A job in the development sector can often mean a more modest salary and sometimes a change in lifestyle. Do you think this is easier for a woman to adjust to these changes?

I think it is difficult for anyone to adjust to a more modest lifestyle, if they are used to earning more. However, I know lots of people who have and they have never looked back. Material items are just that after all. In some ways I think it is more difficult for women, as it is such a long career path, and it can influence your decision to have a family. Travelling overseas to dangerous locations also influences this, especially if you are a mother and few small organisations offer maternity, sick or paternity cover. 
Your work entails travel to remote and sometimes unsafe regions in the world; what advice would you give to women travelling alone? Have you always been well received?

To be honest, I have always had great experiences of travelling. Generally, if you smile and are friendly, then others are friendly too. Most cultures I work in are incredibly welcoming and supportive of what we do and they recognise the link to the work. Obviously this might be different in different country contexts, especially conflict states or regions where people live in fear which can lead to tensions. I would advise that it is always important to recognise cultural norms and respect them, even if this is in the way that you dress or the way that you speak. Try to understand why people might have different attitudes or opinions to yourself, rather than judging them for their attitudes. We all have reasons for the way we think, and some people have not had the same opportunities in regard to education, or there might be other reasons for thinking in such a way.
Do you feel there is more gender equality across the development sector today?

Gender equality remains a critical issue and obviously one that requires much more work. Sadly, I think there is still a lot of work to be done, despite some real successes by some brilliant organisations worldwide.
What qualities do you feel one needs to have a successful career in international development?

I think the most important qualities are a combination of drive, compassion and the ability to communicate with people from different contexts and cultures. The ability to listen is key, as often you need to listen to understand, and some things are very hard to understand from a western perspective. No matter how many years we live overseas you are still conditioned that way and it is important to recognise that.  

Who or what has been the greatest influence/inspiration on your career in development?

The biggest influence for me was a lady called Aparecida. She was the mother of three boys, who were taken into the care of the home that I was volunteering in. The situation was incredibly stressful; she was very ill with HIV. She was reintegrated with her children and life was very difficult, as they lived in an area which was incredibly violent. I used to speak to her almost every day. She was so anxious and she used to drive me mad with phone calls. On the day she died, I realised all she had taught me about poverty, its impact and how lives can be changed and the cycle of poverty broken.       
What advice would you give to other women considering starting a career in the field?
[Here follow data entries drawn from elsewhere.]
Calculated properties

At the rev-vdW-DF2 level, LuCl2Br (C2/m) shows a formation enthalpy of -2.3 eV atom⁻¹.
At the MACE-MPA-0 (machine-learned potential) level, LiGaPb2O6 (P-31m) shows a single-crystal elastic constant C44 of 44.90 GPa, a VRH Poisson's ratio of 0.316, a speed of sound (longitudinal, polycrystalline) of 5.065 km s⁻¹, a transverse elastic wave velocity in the polycrystal of 2.627 km s⁻¹ and a Debye temperature from elastic wave velocities of 378.7 K.
At the PET-MAD-S 1.6 (machine-learned potential) level, the (101) surface of Zr2Sn (I4/mmm) (13.8 Å film) shows an E_surf of 1.8 J/m2.
At the PBEsol+DMFT level, Co3GaAl2In (C2/m) shows a largest screened d-shell local moment in the paramagnetic phase of 0.250 Bohr magnetons, a largest equal-time local magnetic moment of any d shell of 1.353 Bohr magnetons and a quasiparticle mass enhancement factor m*/m_b of 1.574.
At the LDA level, a free-standing 2D crystal of ordered WSe0.5Te1.5 (P21/m) (thickness 1 layer) shows a computed band gap of 1.2 eV.
According to HSE, the (010) face of CaRhZn (Pnma) (6.6 Å thick film) (remark: doubtful: it includes the strain energy of another functional's geometry) has an E_surf of 1.0 J/m2.
At the SOGGA11 level, a neutral antimony vacancy defect (Vac_Sb) (site 1 of 3) in In6Ga2As5Sb3 (Cm) (pure-element reservoirs, 32-atom supercell) (remark: doubtful: it includes the strain energy of another functional's geometry) shows an energy of formation of 1.3 eV.
According to LDA, Cs2Mn3Se4 (Ibam) (remark: not the ground state) has a maximum site-projected spin moment of 4.744 Bohr magnetons.
According to r²SCAN, a neutral silver vacancy defect (Vac_Ag) in RbAg3Te2 (P-3m1) (36-site supercell) has a M_tot per cell of 1 Bohr magnetons and a maximum site-projected spin moment of 0.272 Bohr magnetons.
At the HSE12s level, the (100) face of TiNbSi4 (C2/m) (13.6 Å thick film) (remark: doubtful: it includes the strain energy of another functional's geometry) shows an E_surf of 1.7 J/m2.
At the AM05 level, lead replacing magnesium (Pb_Mg) in antifluorite Mg2C (sublattice concentration 1/32) (remark: doubtful) shows a M_tot per cell of 0.216 Bohr magnetons and a maximum site-projected spin moment of 0.020 Bohr magnetons.
According to BEEF-vdW, a neutral barium vacancy defect (Vac_Ba) in Ba4Pd3 (I-43d) (28-atom cell, Ba-rich growth conditions) (remark: doubtful: it includes the strain energy of another functional's geometry) has an energy of formation of 1.3 eV.
According to HSE, a thin (001)-oriented layer of RbNaMgO2 (film thickness ~9 Å, plane indexed on the ordered lattice, Cs replacing the outermost Rb atoms) has a computed band gap of 2.7 eV.
At the evGW0@PBEsol level, ordered OsSi0.5Ge0.5 (P21) shows a median ħω of optical transitions of 3.605 eV.
According to MS-PBEl, the (10-10) face of HfNb2C3 (P-3m1) (5.5 Å thick film) has an electronic DOS in a window of about ±0.2 eV centered on the Fermi energy of 0.604 states/eV per atom.
At the HISS level, HfRh6Ge3P (P-6m2) shows an electronic DOS in a window of about ±0.4 eV centered on the Fermi energy of 0.299 states/eV per atom.
According to MACE-MPA-0 (machine-learned potential), La3YNi14 (R3m) has a compression modulus of 120 GPa.
According to HLE16, nitrogen replacing oxygen (N_O) (site 4 of 6) in RbMnO2 (P-1) (sublattice concentration 1/12) (remark: not the ground state; doubtful) has a computed largest energy gap near the Fermi level of 1.216 eV and a computed HOMO-LUMO gap of 1.216 eV.
At the r²SCAN level, a neutral tellurium vacancy defect (Vac_Te) in Pd2AuTe6 (P-31m) (pure-element reservoirs, 27-atom supercell) (remark: doubtful: the cells may differ in a second way, such as a distortion that only some of them made, so their differences needn't come from the stated change) shows an energy of formation of 0.7 eV.
At the TASK level, Co2NiPd (Pmm2) shows an electronic DOS in a window of about ±0.4 eV centered on the Fermi energy of 0.879 states/eV per atom, a near-E_F spin polarization of -73.12 % and a maximum site-projected spin moment of 2.051 Bohr magnetons.
According to r²SCAN, neutral magnesium on the palladium site (Mg_Pd) in MgPtPdAg (Pmmm) (pure-element reservoirs, 32-atom supercell) has an energy of formation of -0.6 eV.
According to HSE, ruthenium replacing iron (Ru_Fe) in FeIr7 (I4/mmm) (sublattice concentration 1/4) (remark: doubtful: it includes the strain energy of another functional's geometry) has a substitution energy E_sub of 0.8 eV.
At the r²SCAN level, the (100) face of SrGaAlSe4 (P4/nbm) (7.7 Å thick film) shows an IP of 6.4 eV.
At the GGA-PBEsol level, the (001) face of ScPtGe (Pnma) (11.1 Å thick film) shows an E_surf of 1.8 J/m2.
Measurements on GeS0.25Se0.75 (alloy, Pnma) find a band gap of 1.27 eV (nanostructure, diffuse reflectance). We ran HSE06, with r²SCAN's spin-orbit correction on Ge4Se3S (space group P-1, #2) and found that its calculated band gap E_g in the photovoltaic cell is 1.44 eV. We ran HSE06, with r²SCAN's spin-orbit correction on AgGaTeS (space group Cc) and found that its calculated band gap E_g in the photovoltaic cell is 1.58 eV. Experimentally, PdSe (B34, P42/m) has a band gap of 0.2 eV (polycrystal, thermal gap, n-type). We ran HSE06, with r²SCAN's spin-orbit correction on PdSe (space group P42/mbc, #135) and found that its calculated band gap E_g in the photovoltaic cell is 0.89 eV. When Tl4GeS4 (phase not stated) is measured, the band gap is 2.1 eV. We ran HSE06, with r²SCAN's spin-orbit correction on Tl4GeS4 (space group Cc, #9) and found that its calculated band gap E_g in the photovoltaic cell is 2.25 eV. When CdAlSbS (space group Pca21, #29) (light: sun, lifetime: 1, gap: G0W0, bands: semilocal) is calculated with G0W0 from r²SCAN, with r²SCAN's spin-orbit correction, the calculated band gap E_g in the photovoltaic cell is 2.04 eV. We ran HSE06, with r²SCAN's spin-orbit correction on Ge5Si11 (space group P1, #1) and found that its calculated band gap E_g in the photovoltaic cell is 1.04 eV. We ran HSE06, with r²SCAN's spin-orbit correction on MgCdSe2 (space group Pmn21, #31) (light: 450, lifetime: 1, gap: HSE06, bands: semilocal, hole mobility: 10) (remark: with an input set by hand) and found that its calculated band gap E_g in the photovoltaic cell is 2.33 eV. When BiInTe (space group Pnma, #62) is calculated with HSE06, with r²SCAN's spin-orbit correction, the calculated band gap E_g in the photovoltaic cell is 0.46 eV. As measured, SbSiTe3 (R-3) has a band gap of 0.6 eV (powder, optical absorption edge). When SbSiTe3 (space group R-3, #148) is calculated with HSE06, with r²SCAN's spin-orbit correction, the calculated band gap E_g in the photovoltaic cell is 0.70 eV. When MgBeSi2P4 (space group I-4, #82) is calculated with HSE06, without spin-orbit coupling, the calculated band gap E_g in the photovoltaic cell is 1.96 eV. When Ag2CdGeTe2Se2 (space group C2, #5) is calculated with HSE06, with r²SCAN's spin-orbit correction, the calculated band gap E_g in the photovoltaic cell is 0.69 eV. We ran HSE06, with r²SCAN's spin-orbit correction on Cu3Ga3Te4Se2 (space group C2, #5) and found that its calculated band gap E_g in the photovoltaic cell is 1.18 eV. In the lab, Sb2Se3 (Pnma) shows a band gap of 1.2 eV (300 K). When antimonselite (Sb2Se3) is calculated with HSE06, with r²SCAN's spin-orbit correction, the calculated band gap E_g in the photovoltaic cell is 1.32 eV. When Ga2SiTe (space group I-42d, #122) (light: 520, lifetime: 1, gap: G0W0, bands: semilocal) is calculated with G0W0 from r²SCAN, with r²SCAN's spin-orbit correction, the calculated band gap E_g in the photovoltaic cell is 1.43 eV. When RuSi4P4 (P1) is measured, the optical gap is 1.9 eV (at an unstated temperature, by diffuse reflectance). When RuSi4P4 (space group P1, #1) is calculated with HSE06, with r²SCAN's spin-orbit correction, the calculated band gap E_g in the photovoltaic cell is 2.21 eV. When KGe3As3 (space group Pnma, #62) is calculated with HSE06, with r²SCAN's spin-orbit correction, the calculated band gap E_g in the photovoltaic cell is 1.16 eV. When PtSnS (space group P213) is calculated with HSE06, with r²SCAN's spin-orbit correction, the calculated band gap E_g in the photovoltaic cell is 1.10 eV. When Zn5Te4S (space group P3m1, #156) is calculated with HSE06, with r²SCAN's spin-orbit correction, the calculated band gap E_g in the photovoltaic cell is 1.02 eV. When Si3As4 (space group P-43m, #215) (light: lamp, lifetime: 1, gap: G0W0, bands: semilocal) is calculated with G0W0 from r²SCAN, with r²SCAN's spin-orbit correction, the calculated band gap E_g in the photovoltaic cell is 1.09 eV. We ran HSE06, with r²SCAN's spin-orbit correction on RbLiHgS2 (space group I-4m2) and found that its calculated band gap E_g in the photovoltaic cell is 2.05 eV. We ran HSE06, with r²SCAN's spin-orbit correction on SrZnAsF (space group P4/nmm, #129) and found that its calculated band gap E_g in the photovoltaic cell is 1.42 eV. When ZrGeO3 (space group R-3, #148) is calculated with HSE06, with r²SCAN's spin-orbit correction, the calculated band gap E_g in the photovoltaic cell is 2.89 eV. When Tl2HgSnTe4 (space group I-42m, #121) is calculated with HSE06, with r²SCAN's spin-orbit correction, the calculated band gap E_g in the photovoltaic cell is 0.68 eV. We ran HSE06, with r²SCAN's spin-orbit correction on molybdenite (MoS2) (space group P63/mmc, #194) and found that its calculated band gap E_g in the photovoltaic cell is 1.47 eV.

Simulation summary

Task: estimate the rev-vdW-DF2//r²SCAN+rVV10 result for the removal of one surface atom as Cu(g) on initially bare Cu(100), after adsorbing 1.0 Cl per nm² (1.01 nm² cell) (remark: not checked against measurements; an upper bound).
Answer: lowest removal energy found among the sites, with any ligands supplied by the surface 3.91 eV

Q: What does rev-vdW-DF2//r²SCAN+rVV10 give for the removal of one surface atom as AlF3(g) on initially clean amorphous Al2O3 with 7.2 O atoms per nm² each replaced by 2 F (A = 1.11 nm² per surface cell) (remark: not checked against measurements; a rebuilt layer, which a real surface needn't reach; an upper bound; one patch of a glass that a learned potential made; the slab may be too thin)?
A: The lowest removal energy found among the sites, with any ligands supplied by the surface is 4.79 eV.

Q: What does rev-vdW-DF2//r²SCAN+rVV10 give for the removal of one surface atom as PtH(g) on H-covered Pt(111) at a coverage of 7.5 H atoms/nm², starting from the clean surface (A = 0.80 nm² per surface cell) (remark: not checked against measurements; an upper bound; r2SCAN+rVV10's magnetism here may be an artefact)?
A: The lowest removal energy found among the sites, with any ligands supplied by the surface is 5.89 eV.

Q: What does RPBE//r²SCAN+rVV10 give for the removal of one surface atom as SiH4(g) on bare 2×2-reconstructed Si(111) containing adatoms and rest atoms, following hydrogen adsorption to 3.9 × 10¹⁴ cm⁻² (A = 1.53 nm² per surface cell) (remark: not checked against measurements; an upper bound)?
A: The lowest removal energy found among the sites, with any ligands supplied by the surface is 4.18 eV.

Task: estimate the RPBE//r²SCAN+rVV10 result for the removal of one surface atom as SiF(g) on Si0.5Ge0.5(100), with OH on each dimer's Si and H on its Ge, on alternate sides of the row, after replacing 0.8 OH per nm² by F (1.23 nm² cell) (remark: not checked against measurements; an upper bound; one random arrangement of the alloy).
Answer: lowest removal energy found among the sites, with any ligands supplied by the surface 4.98 eV

Q: What does HSE06//r²SCAN+rVV10 give for the removal of one surface atom as SnF4(g) on fluorinated (110) face of rutile-phase SnO2 with, per square nanometer, 4.7 terminal and 4.7 bridging fluorine atoms and an additional 6.2 adsorbed HF (A = 1.29 nm² per surface cell) (remark: not checked against measurements; a rebuilt layer, which a real surface needn't reach; an upper bound; sensitive to the slab's thickness)?
A: The lowest removal energy found among the sites, with any ligands supplied by the surface is 1.67 eV.

Task: estimate the RPBE//r²SCAN+rVV10 result for the removal of one surface atom as Al(g) on F-covered Al(111) at a coverage of 21.8 F atoms/nm², starting from the clean surface (A = 0.83 nm² per surface cell) (remark: not checked against measurements; a rebuilt layer, which a real surface needn't reach; an upper bound).
Answer: lowest removal energy found among the sites, with any ligands supplied by the surface 3.98 eV

Task: estimate the HSE06//r²SCAN+rVV10 result for the removal of one surface atom as ZrF4(g) on initially bare m-ZrO2(-111) after adsorption of 5.3 HF/nm² (A = 1.33 nm² per surface cell) (remark: not checked against measurements; a rebuilt layer, which a real surface needn't reach; an upper bound).
Answer: lowest removal energy found among the sites, with any ligands supplied by the surface 5.26 eV

Task: estimate the HSE06//r²SCAN+rVV10 result for the removal of one surface atom as NH3(g) on H-covered AlN(10-10) at a coverage of 19.4 H atoms/nm², starting from the clean surface (A = 0.93 nm² per surface cell) (remark: not checked against measurements; a rebuilt layer, which a real surface needn't reach; an upper bound).
Answer: lowest removal energy found among the sites, with any ligands supplied by the surface 0.69 eV

Q: What does rev-vdW-DF2//r²SCAN+rVV10 give for the removal of one surface atom as HfF4(g) on restructured fluorinated (-111)-oriented monoclinic HfO2 surface with F, after exchanging 3.1 × 10¹⁴ O atoms/cm² for 2 F apiece (A = 1.31 nm² per surface cell) (remark: not checked against measurements; a rebuilt layer, which a real surface needn't reach; an upper bound)?
A: The lowest removal energy found among the sites, with any ligands supplied by the surface is 1.86 eV.

Task: estimate the r²SCAN+rVV10 result for the removal of one surface atom as H2O(g) on hydroxylated α-cristobalite SiO2(101) (4.9 single silanols/nm²) after adsorption of 0.6 HF/nm² (A = 1.63 nm² per surface cell) (remark: not checked against measurements; an upper bound).
Answer: lowest removal energy found among the sites, with any ligands supplied by the surface 0.69 eV

Task: estimate the HSE06//r²SCAN+rVV10 result for the removal of one surface atom as ZnCl2(g) on rearranged form of amorphous InGaZnO4 with OH, after replacing 1.7 OH per nm² by Cl (1.16 nm² cell) (remark: not checked against measurements; an upper bound; one patch of a glass that a learned potential made).
Answer: lowest removal energy found among the sites, with any ligands supplied by the surface 3.66 eV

DFT results

## cubic LiMgCuSn in No. 216, on the lattice of LiMgPtSn
r2SCAN results
DOS within ~0.2 eV of EF: 0.157 states/eV per atom
mean carrier speed at the Fermi energy: 8.354 10⁵ m/s
ħω_p (directional average): 4.172 eV
mean ρ0 × λ over crystal directions: 25.68 10⁻¹⁶ Ω m²

## orthorhombic TaMo in No. 38
PBEsol results
DOS within ~0.2 eV of EF: 0.745 states/eV per atom

## tetragonal ZnMoPt₆ in No. 123, on the lattice of MgMoPt6
LDA (VWN)+SOC results
DOS within ~0.2 eV of EF: 0.667 states/eV per atom

## L10 VIr in P4/mmm, +3.6% shear strain between [110] and [001]
TASK results
DOS within ~0.2 eV of EF: 1.010 states/eV per atom
mean carrier speed at the Fermi energy: 4.642 10⁵ m/s

## hexagonal TiWCAs in No. 186
HSE06 results
DOS within ~0.2 eV of EF: 0.332 states/eV per atom

## tetragonal VIr₂Zn in No. 123, +2% biaxial strain in the (001) plane
PBEsol results
DOS within ~0.2 eV of EF: 0.771 states/eV per atom
mean carrier speed at the Fermi energy: 4.763 10⁵ m/s
average of the two in-plane principal stresses (tension taken as positive): 5.155 GPa

## tetragonal MgHfPt₄Zn₂ in No. 123
r2SCAN results
DOS within ~0.2 eV of EF: 0.285 states/eV per atom

## hexagonal Hf₂GeN in No. 194
HSE06 results
DOS within ~0.2 eV of EF: 0.295 states/eV per atom

## cubic AgSn₂ in No. 225, +0.8% biaxial strain in the (111) plane
HSE06 results
remark: doubtful
DOS within ~0.2 eV of EF: 0.487 states/eV per atom
mean carrier speed at the Fermi energy: 11.21 10⁵ m/s

## tetragonal MoRhAl in No. 107
WC results
DOS within ~0.2 eV of EF: 0.624 states/eV per atom
mean carrier speed at the Fermi energy: 2.935 10⁵ m/s

## tetragonal Zr₂Ir in No. 140, +4.5% shear strain between [100] and [001]
r2SCAN results
DOS within ~0.2 eV of EF: 0.999 states/eV per atom
elastic strain energy: 5.431 meV atom⁻¹
shear stress: 1.840 GPa

## tetragonal TaAgCo₂ in No. 123
OFR2 results
remark: doubtful: the average over energy may be far from the value at the Fermi level itself, and can even change the other way
DOS within ~0.2 eV of EF: 0.436 states/eV per atom

## cubic MgZrIrCo in No. 216, -1.5% biaxial strain in the (110) plane
r2SCAN results
DOS within ~0.2 eV of EF: 0.262 states/eV per atom
mean carrier speed at the Fermi energy: 3.378 10⁵ m/s
elastic strain energy: 7.222 meV atom⁻¹
average of the two in-plane principal stresses (tension taken as positive): -5.069 GPa

## orthorhombic Hf₂Sn in No. 65, -1% biaxial strain in the (100) plane
HSE06 results
DOS within ~0.2 eV of EF: 0.471 states/eV per atom
elastic strain energy: 2.061 meV atom⁻¹
average of the two in-plane principal stresses (tension taken as positive): -1.540 GPa

## orthorhombic LaPdGaAl₂ in No. 44
r2SCAN results
DOS within ~0.2 eV of EF: 0.446 states/eV per atom
ħω_p (directional average): 4.638 eV
mean ρ0 × λ over crystal directions: 14.55 10⁻¹⁶ Ω m²

## trigonal CaScCu₂Pb₂ in No. 164
vdW-DF3-opt2 results
DOS within ~0.2 eV of EF: 0.469 states/eV per atom

## tetragonal FePt₂Ni in No. 123, -2.25% uniaxial strain along [001], other dimensions held
r2SCAN results
DOS within ~0.2 eV of EF: 0.570 states/eV per atom
mean carrier speed at the Fermi energy: 4.408 10⁵ m/s
spin polarisation of the electronic states near the Fermi level: -55.21 %
largest on-site spin moment: 3.471 μB
elastic strain energy: 6.932 meV atom⁻¹
applied uniaxial stress (σ > 0 for tension): -7.534 GPa

## hexagonal Ta₄W₃ in No. 191
MS1 results
DOS within ~0.2 eV of EF: 0.792 states/eV per atom

## rhombohedral VSnO₂ in No. 166
r2SCAN+SOC results
DOS within ~0.2 eV of EF: 0.345 states/eV per atom
largest on-site spin moment: 1.846 μB
magnitude of the largest atomic orbital magnetic moment: 0.033 μB

## Mo3RhAl4 in Cmmm, on the lattice of Ru3RhAl4
r2SCAN results
DOS within ~0.2 eV of EF: 0.619 states/eV per atom

## tetragonal HfPd₆In in No. 123
HSE06 results
DOS within ~0.2 eV of EF: 0.150 states/eV per atom

## 1T-niobium ditelluride, +1.5% uniaxial strain along [11-20]
HSE06+D3(BJ) results
DOS within ~0.2 eV of EF: 0.500 states/eV per atom
mean carrier speed at the Fermi energy: 5.817 10⁵ m/s
elastic strain energy: 1.688 meV atom⁻¹
applied uniaxial stress (σ > 0 for tension): 1.613 GPa

## TaW2 in Fd-3m, on the lattice of TaV2
HISS results
DOS within ~0.2 eV of EF: 0.503 states/eV per atom

## orthorhombic GeNb₃C₃Sn in No. 25, +1.5% biaxial strain in the (001) plane, other dimensions held
r2SCAN+rVV10 results
DOS within ~0.2 eV of EF: 0.461 states/eV per atom
elastic strain energy: 6.618 meV atom⁻¹
average of the two in-plane principal stresses (tension taken as positive): 4.114 GPa

## tetragonal CoPt₄Ni in No. 123, +1.5% uniaxial strain along [100]
HSE06 results
DOS within ~0.2 eV of EF: 0.349 states/eV per atom
spin polarisation of the electronic states near the Fermi level: -14.90 %
largest on-site spin moment: 2.452 μB
elastic strain energy: 3.126 meV atom⁻¹
applied uniaxial stress (σ > 0 for tension): 4.418 GPa

## trigonal Ni₂Ga₂Al in No. 164, +0.5% biaxial strain in the (0001) plane
HSE06 results
DOS within ~0.2 eV of EF: 0.216 states/eV per atom
elastic strain energy: 0.679 meV atom⁻¹
average of the two in-plane principal stresses (tension taken as positive): 1.474 GPa

## orthorhombic RuPt₃ in No. 47, on the lattice of RuIr3
LDA results
DOS within ~0.2 eV of EF: 1.159 states/eV per atom

## hexagonal ScZr₂Zn₆ in No. 191
HSE06 results
DOS within ~0.2 eV of EF: 0.471 states/eV per atom

## tetragonal YScAg in No. 107
AM05 results
DOS within ~0.2 eV of EF: 1.730 states/eV per atom
mean carrier speed at the Fermi energy: 1.892 10⁵ m/s

## tetragonal TaO (tantalum monoxide) in No. 129, +2.4% uniaxial strain along [001], other dimensions held
AM05 results
DOS within ~0.2 eV of EF: 0.620 states/eV per atom
mean carrier speed at the Fermi energy: 4.138 10⁵ m/s
elastic strain energy: 6.800 meV atom⁻¹
applied uniaxial stress (σ > 0 for tension): 7.244 GPa

## trigonal Al₃NPSb in No. 156
r2SCAN results
remark: doubtful
DOS within ~0.2 eV of EF: 0.172 states/eV per atom
intraband plasma energy for polarisation parallel to the c axis: 1.874 eV

## IrCu in P4/nmm
PBEsol results
DOS within ~0.2 eV of EF: 0.716 states/eV per atom
mean carrier speed at the Fermi energy: 3.478 10⁵ m/s
arithmetic mean of the Voigt and Reuss shear moduli: 116.9 GPa
Hill Young's modulus EH: 302.8 GPa
elastic stiffness c11: 441.4 GPa
elastic stiffness c12: 166.4 GPa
Computed values

According to r2SCAN+D4, triclinic BC20BrF14 (space group P-1) has a shear modulus of 4 GPa and a Young's modulus of 10 GPa. According to r2SCAN meta-GGA, monoclinic ordered Sn0.5Ge0.5Te (space group P2/m) has a density of 5.62 g/cm³, an energy above competing phases of 12 meV/atom and a cohesive energy of 3.07 eV/atom. At the HSE06 hybrid DFT level, KCaSiH3Br2 (space group Pna21) shows an energy of formation of -0.94 eV/atom. According to r2SCAN meta-GGA, the (110) surface of Pb3MoO6 (space group Cmc21) has a surface energy of 0.13 J/m2. According to HSE06 hybrid DFT, Cs2TlSbTe3 (space group P213) has an energy of formation of -0.72 eV/atom. According to r2SCAN meta-GGA, monoclinic ordered Na1.5Li0.5Mg2AlP3O12 (space group C2) has a static permittivity of 13.8. According to r2SCAN+rVV10, InBP2 (space group I-42d) has a bulk modulus of 108 GPa. According to strained cells' stresses (r2SCAN+rVV10), Au3AsS3 (space group P-3m1) has a longitudinal modulus, as AMSET was given it of 23 GPa. At the r2SCAN meta-GGA level, rhombohedral aluminium oxide (space group R-3) shows a bulk modulus of 236 GPa. When Al2O3 (corundum, R-3c) is measured, the bulk modulus is 250 GPa. According to G₀W₀@r2SCAN, hexagonal AgHg3 (space group P-6m2) has a lifetime of electrons at 2 eV by G0W0 of 14.7 fs, an inelastic mean free path of electrons at 2 eV by G0W0 of 18.5 nm, an inelastic mean free path of electrons at 5 eV by G0W0 of 3.8 nm, a lifetime of holes at 2 eV by G0W0 of 11.0 fs and an inelastic mean free path of holes at 2 eV by G0W0 of 11.0 nm. At the PBE0 level, pseudowollastonite (calcium metasilicate) (space group C2/c) shows a net moment of 0.00 μB/atom. According to HSE06+D3, SeO2 (space group P42/mbc) (window: 700 1400) has a strongest Raman line between 700 and 1400 cm⁻¹ in HSE06 of 907 cm⁻¹, a scattering efficiency of the strongest Raman line between 700 and 1400 cm⁻¹ in HSE06 of 532.6 10⁻⁹ per cm and steradian, a scattering efficiency of all the Raman lines between 700 and 1400 cm⁻¹, longitudinal ones aside, in HSE06 of 697.3 10⁻⁹ per cm and steradian, a share of the strongest Raman line between 700 and 1400 cm⁻¹ in the spectrum's area, in HSE06 of 26 % and a highest vibration at Γ, without the longitudinal shift, in HSE06 of 973 cm⁻¹. At the r2SCAN, with independent particles level, hexagonal Re6CN (space group P-6m2) shows a film's extinction coefficient k at 365 nm of 3.01 and a film's refractive index n at 365 nm of 2.94. At the r2SCAN+rVV10 with the gap of HSE06, with independent particles level, AgNbMo2Te6 (space group P63/mcm) shows a film's extinction coefficient k at 365 nm of 1.76 and a film's refractive index n at 365 nm of 3.61. According to HSE06 with spin-orbit coupling, CdI2-type silicon disulfide has a computed band gap of 2.22 eV. According to r2SCAN+rVV10, tetragonal CdIn2GeN4 (space group I-42m) has a shear modulus of 62 GPa and a Young's modulus of 165 GPa. At the r2SCANh, of the electrons alone, at long wavelengths level, rhombohedral LiGaTi2O6 (space group R3) shows a birefringence of 0.223 and a refractive index of 2.151. According to r2SCAN, from the optical spectrum, monoclinic Ca2YC6 (space group C2/m) has a plasma energy of the free electrons of 3.61 eV. According to r2SCAN meta-GGA, rhombohedral Ti3C2Cl2 (space group R-3m) has a volume of 14.3 Å³/atom. According to r2SCAN meta-GGA, the (100) surface of CaZnAlSbO6 (space group P42/n) has a surface energy of 1.54 J/m2. According to r2SCAN+U, Cs4KBaNi6O12 (space group P-1) has a density of 5.02 g/cm³. According to HSEsol, orthorhombic Zr5Pt2Au3In3Sn2 (space group Imm2) has a computed band gap of 0.88 eV. According to r2SCAN meta-GGA, monoclinic ordered RbIn0.5Al0.5Sn2 (space group P2_1) has an energy of formation of -0.19 eV/atom. According to AMSET without the carriers' screening of phonons (r2SCAN's bands fitted to HSE06's, with spin-orbit coupling), monoclinic ordered Hg0.25Zn0.75Sb2 (space group P2_1) (temperature: 600, bands: hse06, carriers: electrons, doping: 19) has a rate at which polar phonons scatter electrons in the pure crystal at 600 K of 17.6 per ps and a Seebeck coefficient with 10¹⁹ electrons per cm³ at 600 K by AMSET of -350 μV/K.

Whatever stage you are within your career path, you need to understand your key skill set. Every organisation essentially runs like a business, so you have to think which skills set you can offer, be it finance, HR, project management, teaching or Child Protection expertise etc. Adapting to a different culture can be very difficult and it is easy to get frustrated with what might just be cultural norms. It is very important to take any advice offered to you by your local partners in country.